From the Editors
After probably the strangest year that most of us have ever experienced, London is starting to feel more familiar. There are lighted office windows around Hoxton Square, and there’s traffic again in Old Street, now including shoals of bikes, some darting in and out of the cars and vans like minnows, some wobbling dangerously. There are a lot of new and inexperienced bike riders in London these days, and whether you’re walking or driving you have to look out. At Slightly Foxed the office is buzzing, and readers and contributors have been active too, putting pen to paper, or rather finger to key, to give the two of us plenty to read after lockdown. Sadly we had to cancel Readers’ Day this year, but we’ve booked the Art Workers’ Guild for 6 November 2021, and we look forward very much to seeing you there.
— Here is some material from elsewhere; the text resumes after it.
{"formula": "Fe₂AlGeSi", "sg": "P4/nmm, tetragonal", "xc": "ML-r²SCAN", "plasma frequency [eV]": 3.13}
{"formula": "Mg₄Rh₂PtSn", "sg": "R3̄m, rhombohedral", "xc": "ML-r²SCAN", "plasma frequency [eV]": 5.39}
{"formula": "Sc₂C", "sg": "Pn3̄m, cubic", "xc": "ML-r²SCAN, from the Fermi surface", "mean plasma frequency [eV]": 1.88}
{"formula": "YZrCu₃", "sg": "Cmcm, orthorhombic", "xc": "ML-r²SCAN", "plasma frequency [eV]": 3.43}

Despite everything and thanks to you, we’ve had a busy autumn. Roger Hudson’s An Englishman’s Commonplace Book has struck a note with many of you, perfect as a Christmas present or simply something to cheer yourselves up. A piquant mix of thoughts, contemporary accounts and observations from many different historical sources collected over forty years, it’s amusing, surprising and thought-provoking.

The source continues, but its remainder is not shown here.